6. The Riches, 2007–2008
This is the kind of show that might do better nowadays: Eddie Izzard and Minnie Driver starred as the parents of a “traveler” family who winds up assuming the identity of a rich family in a prim Southern community. The various grifts were fun and intriguing, but the real draw was the deep bonds of the Malloy family, how ironclad their solidarity was, and the tension of what happened when that lapsed.

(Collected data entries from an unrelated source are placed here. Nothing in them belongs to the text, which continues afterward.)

Computed values

W at the Σ9 symmetric tilt grain boundary with [1-10] tilt axis and (221) habit plane in fcc Rh (lowest-energy site, one solute atom per 0.87 nm²) was studied in r²SCAN, where its shortest W-Rh distance from the solute equals 2.62 Å, its Bader charge of the W solute equals 1.20 e and its Voronoi volume of the W solute equals 13.5 Å³.
Within HSE, substitutional As adjacent to substitutional Zn in c-elemental silicon (charge 0, spin 1/2, about Cs symmetry, nucleus: Si with 1 Zn at 2.34 Å and 3 Si at 2.34 Å, 3.96 Å from the atom with the most spin) is found to have a net spin on the atom (in its Voronoi cell) of 0.005 electrons, a net s spin on the atom (in its PAW sphere) of -0.001 electrons, a net p spin on the atom (in its PAW sphere) of 0.001 electrons and a net d spin on the atom (in its PAW sphere) of 0.002 electrons.
An H atom (neighbours Zn at 1.75 Å (which has 4 O), In at 1.89 Å (5 O); nearest O at 2.52 and 2.62 Å) at an O vacancy holding two H (charge 0; as two H on metals; the missing O was bonded to 2 In and 1 Ga; nearest metals Ga at 1.8 Å, In at 2.1 Å, Zn at 3.0 Å, In at 3.2 Å and Zn at 3.4 Å) in amorphous In-Ga-Zn-O (In:Ga:Zn = 5:1:6) was studied in HSE06 on r2SCAN geometries (remark: such values missed their lab check, which had only other elements; a learned potential made the glass; includes a lasting rearrangement of the glass), where its quadrupole coupling C_Q of ²H equals 0.042 MHz and its field-gradient asymmetry η equals 0.76.
Within HSE, a Si dangling bond (backed by three O) near the interface of SiO2 on Si0.5Ge0.5(001) strained to Si (3.6 Å into the amorphous SiO2 from interface 2, total charge 0, reaction: Si• + H2O → Si-OH + H) (remark: one path at one site in one model; an end point may not be fully relaxed; the path dips below its start; the path dips below its end; not checked against measurements) is found to have a reaction energy (final less initial state) of -0.27 eV.
A suspended (111)-oriented film, 0.84 nm in thickness, of AlPt in P213, No. 198 (asymmetric slab of 12 atomic layers, Pt-terminated top surface cut 0.87 Å above the next Al layer) was studied in r²SCAN, where its density of states at the Fermi level equals 0.386 states/(eV atom).
Within r2SCAN on r2SCAN+rVV10 geometries, a surface O atom (bonded to Si, and to Mg of the adsorbate; 0.3 Å below the adsorbate-free surface's top heavy atom) beside the adsorbed product of the step O-Mg(C5H5)* + H2O → O-Mg(OH)* + CpH (earlier: MgCp2 binds at O-H and loses Cp as CpH) on α-cristobalite SiO2(101) with 4.9 single silanols per nm² (coverage 0.61 per nm²) (remark: the product may have lower forms) is found to have a Bader charge of O (ground state) of -1.60 e and a Bader charge of O (with the core hole, counting its charge) of -0.85 e.
The reaction Ge2H5* → GeH* + GeH4(g) (elimination from an adsorbed fragment; the group's GeH3 leaves with one of its own H atoms) at two bonded surface atoms (Ge-Ge2H5 and Ge-H) on otherwise H-covered Si(110) (1.25 nm² cell) was studied in ωB97M-V//r2SCAN+rVV10 (remark: not checked against measurements; the products lie above the transition state; the saddle covers only part of the step), where its activation barrier equals 1.56 eV and its overall barrier (largest rise from any state to a later one, desorption included) equals 1.64 eV.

7. Sons of Anarchy, 2008–2014
Don’t let the show’s often overwhelming use of brutality — sometimes cartoonishly elaborate, sometimes as primitive as drowning someone in a sink — overshadow how emotional the show could be. There’s a lot of just pure agony on SoA. For better or worse. As dazzling as SoA could be, though, there’s a bloat factor here, too, with several episodes stretching to 90 minutes or more for no good reason.

8. Over There, 2005
Maybe audiences weren’t quite ready for a dramatization of the War in Iraq, or maybe they wanted a more clearly articulated good-or-bad take from the show, which the one-season series tried to avoid. But there was something compelling here, too, something distinctive about the ways its characters were drawn and performed — maybe not a show for the time capsule, but definitely underappreciated.

9. Nip/Tuck, 2003–2010
At its peak, Nip/Tuck was one of the most stylish, intriguing shows on TV. Slinky and sultry and mysterious, naughty and unapologetic. And hell, if the show had ended after season three or four, this would be No. 2 on this list. However, Nip/Tuck did not end when it ought to have and instead dragged its sorry bones to L.A., where it crapped away all its story integrity and became both boring and redundant. Beauty is a curse on the world, though; the Carver was right.

10. Dirt, 2007–2008
FX is almost all cop shows, with a lawyer show, a doctor show, and two criminal shows thrown in. Dirt was about a tabloid editor and the sick sad Hollywood world she covered, replete with addict starlets and closeted movie hunks. The show was grimy as hell, but it also indulged in schizophrenic hallucination sequences (like a woman giving birth to a litter of kittens) that set it apart from a straight-up riff. Not good good, ever, but absolutely trash-good.

11. The Bridge, 2013–2014
The Bridge
’s motto could have been, “we swear, it’s not just another serial-killer show!” Even though it was a serial-killer show, and an opposites-attract buddy-cop drama. But then in the second season, the show picked up its game so hard! And the promise of being a show with something to say was truly realized! Unfortunately, too little too late.

12. Rescue Me, 2004–2011
Maybe FX should start a new rule that everything has to be on the American Horror Story anthology model. Because for a while there, both Nip/Tuck and Rescue Me were fantastic — and then both overstayed their welcomes by many, many years. Early Rescue Me is one of very few shows to ever depict the magical thinking of grief, how truly disorienting it feels, but also how real some of those crazy denial-ideas can be. (I mean, maybe he could come waltzing back through that door! Miracles happen …) The masculine posturing on the series was okay for a while, too, but by the time Tommy raped his estranged wife, there was not a lot left to recommend. The incestuous love webs? The constant character deaths, including children? On and on and on with the same old Tommy/Janet/Sheila stuff, as if Tommy is some great catch? Two-and-a-half fantastic seasons; seven seasons total.

13. Lights Out, 2011
Even the worst show on this list isn’t a bad show. It was mostly just an unnecessary one, and a badly timed one. By the time we met Lights Leary, the boxer, America was pretty maxed out on gruff antiheroes who want to go straight — except this dark underbelly life, see, it calls to them. They’ve got responsibilities, you know. Like their wife — man, she can be a piece of work. And the kids. It’s tough out there, unless you know some guys. One season of respectable but unthrilling drama is enough to land you at the bottom of this list. Sorry, Lights Out.